Russian, Chinese and Mongolian troops and military equipment parade at the end of the day of the Vostok-2018 (East-2018) military drills at Tsugol training ground, not far from the Chinese and Mongolian border in Siberia, on September 13. Top U.S. rivals Russia and China have sought closer military ties in recent years.MLADEN ANTONOV/AFP/GETTY IMAGES

Unlike Russia, which has battled Islamist insurgents in Syria and Chechnya and tussled with Georgia since the collapse of the Soviet military behemoth, China has not fought a conflict in decades. Beijing has stood by Syrian President Bashar al-Assad throughout the Syrian conflict; China, however, offered only political and financial support, which it has sought to increase as the war appeared to reach its final stages. The world's largest standing military has enacted widescale reforms to its forces, though it has hardly fired a shot in combat as it enhances its standing on the world stage primarily through economic and diplomatic means.
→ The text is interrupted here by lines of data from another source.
Output of a DFT surrogate for materials that may not exist (not calculations)

Q: What does ML-r²SCAN give for a dilute Ta solute in W (Pm-3n)?
A: The solution energy E_sol (elemental solute reference) is -0.14 eV.

Q: What does ML-HSE06 give for Sn on In's site in CdInAsS (R3m) (remark: further charges may be stable)?
A: The (+/0) donor level above the valence band is 0.90 eV.

Q: What does ML-r²SCAN give for the Zn-Cu-Al compound ZnCu2Al4 (R-3m, No. 166)?
A: The predicted band gap is 0.00 eV.

Q: What does an ML model of the study of adsorption in HSE06+D4 (starting from r2SCAN+rVV10's structures) give for the (110) surface plane of francium niobium nitride FrNbN2 (I-42d, No. 122)?
A: The HSE06+D4 adsorption energy of oxygen is -0.22 eV.

Q: What does ML-r2SCAN+U give for the barium magnesium titanium oxide Ba3Mg3Ti8O18 (C2/m, No. 12)?
A: The predicted band gap is 0.88 eV.

Q: What does ML-r2SCAN+rVV10 give for titanium nitride (001) bonded to iridium monosilicide (011) (MnP type) (remark: this method failed a lab check)?
A: The ideal work of separation (W_sep) is 1.96 J m-2.

Task: estimate the ML-r²SCAN result for ordered Sr2CdTe0.5Se3.5S (P-1, No. 2).
Answer: bulk modulus B_0 38.7 GPa

Task: estimate the ML-r2SCAN with hybrid band edges result for amorphous Ti0.6B0.4O1.8 on GaN (remark: a learned potential made the glass; this method failed a lab check).
Answer: ΔE_c (barrier for electrons) 1.16 eV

Estimates, from a fitted model

compound | ML-estimated Debye temperature [kelvin]
Ca0.2Yb0.8Pb3: 134
YbHg2P2: 192
Zr5IrIn3: 273
I4/mmm YSn7Pt2: 216
R-3 Zn6Re2ON6: 358
Rb3NdBiAu: 121
Rb3Nb1.8V0.2S11: 196
CaPtGe3: 263
SrCu2P1.7Sb0.3: 278
Cr0.88Al0.12: 572
AgZnVO4: 314
SiB2Pt2C: 359
CaCu2Sb2: 234
PtMg: 297
Rh5As0.61Ga2.39: 316
Ru2B: 481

Nevertheless, Beijing's disputed territorial claims across the South China Sea have faced growing challenges from Washington, and the U.S. Navy has sent patrols near islands that the Pentagon has accused its Chinese counterpart of militarizing. As Robert Farley, writing in The National Interest, pointed out in 2014, the swift U.S. victory against Iraqi forces in 1991 led Chinese defense officials to do "some soul searching," as the active expansion of the Pentagon's global military role since then has continued to raise concerns.

Russia and China have both increasingly pushed back against what they see as U.S. hegemony on their doorstep and have teamed up in recent years. Russian President Vladimir Putin and Chinese President Xi Jinping have time and time again affirmed their strategic friendship, while Defense Secretary James Mattis said Tuesday he saw "little in the long-term that aligns Russia and China," the two top U.S. competitors that have vowed to support one another.

The official China Military Online published an article Thursday written by an editor for China's ruling Communist Party outlet, The Global Times, titled "The West Should Reflect on Why China Joins Russian Military Exercise." The author identified the main two reasons for Chinese participation in Vostok: "One is to consolidate friendship between the two countries and mil-to-mil relations and deepen the China-Russia comprehensive strategic partnership of coordination; The other is to learn from the Russian army in terms of military technology. After all, the Russian troops took part in Syria’s civil war."

Russian and Syrian forces stand guard near posters of Syrian President Bashar al-Assad and Russian President Vladimir Putin at the Abu al-Duhur crossing on the eastern edge of Idlib province, the last to be held by an Islamist-led insurgency, August 20. Both Moscow and Beijing have resisted Washington's efforts to oust Assad, but China has only devoted political and economic support for the Syrian leader.

Ahead of the Vostok games, Russia's own Communist Party newspaper, Pravda, ran an article late last month titled "Russia to share its Syrian experience with China during Vostok 2018 war games" and quoted Alexei Maslov, head of the School of Oriental Studies of the Higher School of Economics, as saying that "China wants to show its stability and military power" in the face of U.S. aggression, and that "for Russia, it is important to show that China is an economic component of the new world, whereas Russia is the military one."

The outlet referred to an article published days earlier by the Hong Kong-based South China Morning Post that cited a Chinese military source as saying that Russia was compiling its Syrian war experience for textbooks to be issued in military academies and shared with China. 

Last week, Russian Defense Minister Sergei Shoigu said that Vostok would include about "300,000 troops, more than 1,000 planes, helicopters and drones, up to 80 combat and logistic ships and up to 36,000 tanks, armored personnel carriers and other vehicles," making them the country's largest since the Soviet Union's 1981 Zapad drills. Vostok was set to last through Monday, and China has sent around 3,600 troops, along with military equipment, to the maneuvers.